If energy prices (particularly natural gas) stay where they are today, expect this to rear its head again. In fact, overseas, it's already happening. "Robot Hedge Funds Reap Record Gains From Europe's Energy Crunch," Bloomberg reported this morning. Basically, quant funds owned by Gresham, Systematica, and Man Group have turned to "relatively less liquid markets" like cheese, Turkish scrap steel, and European energy as returns in traditional markets have dried up. The funds mentioned are now up between 23% and 39% year-to-date. (You could've just held Oracle and been up 35%, but I digress.)  

Anyhow, these quant funds--and plenty of "value" investors--are now chasing alpha by laying on the energy bets, to the chagrin of policy makers and consumers. But I would point out that none other than the Oil King himself, trader Pierre Andurand--who correctly predicted oil would collapse into negative territory last year--is now "bearish on the long-term prospects of oil, and sees renewable energy as the market to go long," according to an interview he did with Forbes earlier this year.  

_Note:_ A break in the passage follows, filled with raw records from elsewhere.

1. NbWCN (space group Pmn2₁, #31): optB86b-vdW density of states within about 0.4 eV of the Fermi level 0.135 states/eV per atom
2. NbWTe₄ (space group Pmn2₁, #31), +1.2% (100) biaxial strain: PBE density of states within about 0.4 eV of the Fermi level 0.379 states/eV per atom
3. Zr2Ti2Hf3Si5 (space group C2), at 1.5 GPa: PW91 density of states within about 0.4 eV of the Fermi level 0.701 states/eV per atom
4. TiMoS₅ (space group Pmn2₁, #31), 4 GPa: RPBE density of states within about 0.4 eV of the Fermi level 0.563 states/eV per atom
5. ordered W₀.₇₅Mo₀.₂₅Te₂ (space group Pm, #6), uniaxial strain ∥ [100]: -3%, transverse dimensions constant: PBE+D3(BJ) density of states within about 0.4 eV of the Fermi level 0.286 states/eV per atom, energy relative to the unstrained cell 12.52 meV/atom, uniaxial stress, positive in tension -5.332 GPa
6. Zr2TiN3 (space group P21/m): r²SCAN density of states within about 0.4 eV of the Fermi level 0.354 states/eV per atom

This is a huge deal. Andurand thinks the price of carbon is going up--and after that interview in February, recall, European carbon prices spiked to a record high over the past month, at over 60 euros per tonne.  "Andurand has become so bullish on clean energy, he's planning to launch a long/short fund that...would give him the ability to bet on emerging clean technologies at the expense of declining carbon producers, which he believes are substantially overvalued, " according to Forbes.  

Now, investors may chortle given the recent performance of clean energy stocks. Just this morning, Keybanc expanded its alternative energy coverage to include five new names, only two of which they gave overweight ratings (Enphase and Nextera). The rest, including First Solar (-6% year-to-date), Hannon Armstrong (-13%), and Atlantica (-5%), are at sector weight for reasons ranging from supply chain issues to financing and rate concerns. Only Nextera is even positive on the year among this group. Meanwhile, energy--comprised largely of oil and gas stocks--is the second best-performing sector in the market, up 25% since January.  

But again, Andurand thinks the real money is to be made in the enormous clean-energy transition that if anything will pick up speed the longer oil and gas prices remain high, especially as the cost of solar and wind energy continues to plunge. (That's exactly why OPEC exists--not just to keep the oil price high enough to make a profit, but also to keep it low enough to keep the world addicted to it.) Betting on the clean energy transition can also imply not just the companies but also the commodities, like copper, aluminum, and nickel, which will be critical in producing it.  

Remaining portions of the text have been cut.